Online scams are as old as the internet itself. The large educational and generational gap between the young and old has given rise to fraud in the world of finance. First, we saw it happen with cheques and credit card payments; these eventually became too hard to outsmart. Nowadays, cryptocurrency fraud is booming and exists in all different forms. The more people choose to buy Bitcoin, the more creative these frauds become.
In this article, we look at the progress of Bitcoin, how it fuels scammers’ creativity, and what you can do to avoid falling victim to such practices. Let’s delve in.
Different types of frauds in the crypto space
There are many different types of cryptocurrency scams. You may or may not have heard about them during your crypto journey. Let’s offer a short summary before we proceed:
- Dating and romance scams – Individuals get “catfished” into sending cryptocurrency to imaginary personas which are portrayed by scammers through online dating platforms.
- Investment scams – Fake ICOs, fake exchanges, and scammy altcoins whose only purpose is a large pump and dump scheme.
- Ponzi and pyramid schemes – These are projects that operate on the basis of a continuous influx of new user signups. Once these “dry out”, the platform goes bankrupt.
- Email scams – The most popular type of scams in the industry, becoming more sophisticated each passing year. Fraudsters will pretend to be the support team behind your wallet and request information linked to your address. They are also known as phishing scams.
- Crypto giveaways – Influential crypto personalities will never promote giveaways. Yet, somehow, scammers always find a way to impersonate authoritative figures in the crypto space and pretend to host crypto giveaways. There is a catch though – you will first need to send your funds to an address before (supposedly) receiving the reward. Of course, the reward never comes.
- Phone scams – Finally, one more popular type of fraud is that which occurs through phone communication. Fraudsters will call you pretending to be the support team of the cryptocurrency exchange you are using and ask for your password and 2FA details. As soon as you offer this information, they access your account and steal all the funds contained in it.
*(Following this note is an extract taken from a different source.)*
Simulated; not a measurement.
{"formula": "TlAlBr4", "space_group": "P2/c", "property": "lattice thermal conductivity", "of": {"temperature_K": 600}, "method": {"name": "the phonons' Boltzmann equation by relaxation times, with three-phonon and isotope scattering, and wave-like tunnelling between branches, on forces from r²SCAN+rVV10", "program": "The DFT code and phono3py 4.13, with our own scripts for the force constants", "known_error": "In our tests near 300 K, some in PBEsol, crystals that were too anharmonic for this method or had imaginary modes came out at 0.3 to 4 times the measured value."}, "notes": ["The crystal is taken as perfectly ordered, and any mixing of its elements on one kind of site, as in a solid solution, would usually lower the conductivity, and greatly if their masses differ widely.", "An element's sites are numbered in the order in which the structure lists them.", "Wavevectors q are in the reciprocal axes of the conventional cell.", "The vibrations are calculated without spin–orbit coupling, which can shift them with such heavy atoms.", "The remaining notes are on the crystal's structure and ground state.", "Without spin–orbit coupling, the gap in r²SCAN+rVV10 of a halide of Tl or Pb is typically about 10% too narrow.", "With spin–orbit coupling a gap in r²SCAN+rVV10 is usually too narrow, so it needn't be nearer the real one than the gap without."], "caution": "Some of these results are doubtful; see the notes after them.", "structure": {"cell": {"a": 8.583, "b": 7.377, "c": 13.104, "beta": 106.31}, "sites": [["Tl", "2e", 0, 0.1061, 0.25], ["Tl", "2f", 0.5, 0.6372, 0.25], ["Al", "4g", 0.2885, 0.2162, 0.0468], ["Br", "4g", 0.1545, 0.4264, 0.123], ["Br", "4g", 0.2019, 0.2554, 0.864], ["Br", "4g", 0.2168, 0.0704, 0.5892], ["Br", "4g", 0.436, 0.2654, 0.3933]], "relaxed_in": "r²SCAN+rVV10", "starting_structure": "a calculated one from the Materials Project"}, "values": {"conductivity_W_per_m_K": null}, "ground_state": {"method": "r²SCAN+rVV10", "program": "dft", "energy_above_hull_meV_per_atom": 0, "magnetic_order": "none"}, "notes_on_the_results": {"notes": ["The conductivity isn't settled, since the fitted force constants give imaginary phonons, among them one of 5i cm⁻¹ at q = (0, 1/6, 0) (in the Brillouin zone of P2/c), with 63% of its kinetic energy on Tl (42% on Tl1 and 21% on Tl2) and 35% on Br (11% on Br3), which may be the fit's error or a real instability.", "With the imaginary modes simply left out, phono3py gives 0.17 W/(m K) at 600 K, as a mean over directions, with principal values from 0.16 to 0.18. That is by relaxation times and tunnelling, and without four-phonon scattering. It may be far off, and counts as no value. In our test in DFT, five real crystals with modes of up to 110i cm⁻¹ came out at 0.3 to 1.9 times their measured conductivities.", "Its harmonic spectrum, by frozen waves, leaves it unsettled whether any mode is imaginary. The lowest came out at 5i cm⁻¹ at q = (0, 1/5, 0)."]}, "run_times": {"this_property": ["Drawing of randomly displaced supercells: 1 s on 4 vCPUs (AMD EPYC).", "r²SCAN+rVV10 single point, 74 runs: from 9 s (72 atoms, 2 k-points) to 25 s (120 atoms, 2 k-points) on 16 vCPUs (AMD EPYC), summing to 20 min.", "r²SCAN DFPT permittivity and Born charges with their ground state (24 atoms, 12 k-points, further k-points of its own for the field's response): 25 s on 16 vCPUs (AMD EPYC).", "phono3py, harmonic phonons, after a fit of force constants to given forces (24 atoms, 245 q-points): 3.0 min on 16 vCPUs (AMD EPYC).", "phono3py, phonon Boltzmann transport by relaxation times with three-phonon scattering, after a fit of force constants to given forces (24 atoms, 245 q-points): 5.0 min on 16 vCPUs (AMD EPYC).", "Together these used 7.7 vCPU-hours."]}}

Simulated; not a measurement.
{"formula": "P2N7H12Br", "space_group": "P-1", "property": "effective masses", "method": {"name": "r²SCAN+rVV10 without spin–orbit coupling or phonons, as the bare bands' conductivity masses, averaged over each edge's carriers at 300 K", "program": "The DFT code and BoltzTraP2 26.3.1", "known_error": "We have no test on crystals of molecules, whose masses depend strongly on the functional, and whose real carriers often hop as small polarons."}, "notes": ["A carrier's mass is the harmonic mean over directions.", "The distance to the next band is the least at one k-point, among the states within 0.1 eV of the edge.", "Values are capped at 50 mₑ. A heavier mass is only rough, and the interpolation's noise can make it far too light.", "The remaining notes are on the crystal's structure and ground state.", "In a crystal of molecules, the gap in r²SCAN+rVV10 was typically 35 to 45% narrower than by G₀W₀ in our tests."], "values": {"electron_mass_mₑ": 0.48, "electron_masses_by_direction_mₑ": {"at 3° from a": 0.46, "at 10° from [1−11]": 0.47, "at 21° from [011]": 0.51}, "electron_density_of_states_mass_mₑ": 0.47, "effective_density_of_conduction_states_at_300_K_per_cm3": 8.1e+18, "conduction_bottom_at": "Γ", "distance_to_the_next_conduction_band_eV": 1.24, "hole_mass_mₑ": 2.8, "hole_masses_by_direction_mₑ": {"at 4° from [110]": 1.3, "at 9° from [1−10]": 3.5, "normal to the ab plane": "over 50"}, "hole_density_of_states_mass_mₑ": 3.9, "effective_density_of_valence_states_at_300_K_per_cm3": 1.9e+20, "valence_top_at": "Γ", "distance_to_the_next_valence_band_eV": 0.05}, "structure": {"cell": {"a": 5.799, "b": 7.336, "c": 10.902, "alpha": 107.21, "beta": 104.43, "gamma": 90.58}, "sites": [["P", "2i", 0.0894, 0.3663, 0.1996], ["P", "2i", 0.2814, 0.6949, 0.4367], ["N", "2i", 0.1487, 0.1439, 0.1638], ["N", "2i", 0.1394, 0.4917, 0.3525], ["N", "2i", 0.1835, 0.8541, 0.3631], ["N", "2i", 0.201, 0.658, 0.8581], ["N", "2i", 0.2619, 0.7193, 0.5871], ["N", "2i", 0.2592, 0.4588, 0.1295], ["N", "2i", 0.428, 0.2628, 0.5402], ["H", "2i", 0.026, 0.0427, 0.1613], ["H", "2i", 0.0066, 0.8448, 0.3159], ["H", "2i", 0.1234, 0.6452, 0.5983], ["H", "2i", 0.2977, 0.5482, 0.8266], ["H", "2i", 0.2826, 0.7477, 0.95], ["H", "2i", 0.2613, 0.9908, 0.4067], ["H", "2i", 0.2596, 0.3863, 0.0342], ["H", "2i", 0.3159, 0.1037, 0.1664], ["H", "2i", 0.3165, 0.8469, 0.6598], ["H", "2i", 0.2839, 0.6032, 0.152], ["H", "2i", 0.3219, 0.3386, 0.4874], ["H", "2i", 0.3782, 0.257, 0.6223], ["Br", "2i", 0.3655, 0.1535, 0.837]], "relaxed_in": "r²SCAN+rVV10", "starting_structure": "a calculated one from the Materials Project"}, "ground_state": {"method": "r²SCAN+rVV10", "program": "dft", "energy_above_hull_meV_per_atom": 9, "magnetic_order": "none"}, "notes_on_the_results": {"notes": ["Holes, whose edge lies at Γ: 1.27 mₑ at 4° from [110], 3.48 at 9° from [1−10] and 77 normal to the ab plane, with a harmonic mean of 2.76. Their density-of-states mass, with all bands and valleys, is 3.91 mₑ. At the edge's own wavevector, the next band lies 0.09 eV lower. Among the states within 0.1 eV of the edge, that vertical distance falls to about 0.05 eV."]}, "run_times": {"this_property": ["r²SCAN+rVV10 single point with band energies, 5 runs (44 atoms, 24 k-points): from 12 s (bands at 71 k-points) to 38 s (bands at 320 k-points) on 16 vCPUs (AMD EPYC), summing to 1.9 min.", "BoltzTraP2, band interpolation and Boltzmann transport (44 atoms, 6 bands, 597 irreducible k-points): 10 s on 4 vCPUs (AMD EPYC).", "Together these used 31 vCPU-minutes."]}}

Hacking is also on the rise
Aside from small-time scams like the ones discussed above, many groups organise heists from exchange platforms, getting hundreds of millions of dollars through stolen value.
The examples are too many to count. MTGox being the first. The massive NEM hack. Even the recent 2010 Binance hack, where bad actors claimed more than a hundred million dollars in Bitcoin value.
The good thing is that there are now systems in place to “taint” stolen funds, making them impossible to sell on exchange platforms of all sorts. There is also an active effort to whitelist as many addresses as humanly possible, to track stolen funds easier. Overall, the industry seems to be more regulated than before, and the hacks are decreasing as a result. However, there is still a lot of fraud-related activity on decentralised exchanges since there is no way or reason to control the platform’s safety. For some, this is good; for others, it can cost them their life savings.
How to protect your funds from scams and fraud
Each type of scam will naturally require a different approach when it comes to protection. The first thing you can do is effortless: Never click on anything you don’t understand and NEVER EVER give out your personal information to anyone you do not know. This includes your wallet address, private keys, pin code, 2FA, or exchange passwords. In most cases, scams work due to the user’s voluntary participation who does not have a clear understanding of the process.
The second thing you can do is research – Tons of it! When you come across an email that asks for your personal information, Google the sender’s email address and see if anything comes up. Exchanges and crypto wallet companies will never ask for your personal information.
When it comes to the coins you want to invest in; whether that is an ICO or a small-cap altcoin, research is equally important. Read up on the project’s fundamentals, the whitepaper, and watch any videos or podcasts where the team participates. No information on the team? Then it’s best to stay away.
Finally, the best way to protect yourself from scams is to keep a level-headed approach. Use your logic when trying to understand a situation you come across. Is a password essential? Is this update mandatory? What about the risks associated with investing in a cryptocurrency that is obviously a pyramid scheme? Emotional intelligence helps you make better investment decisions and leads to more profit over time.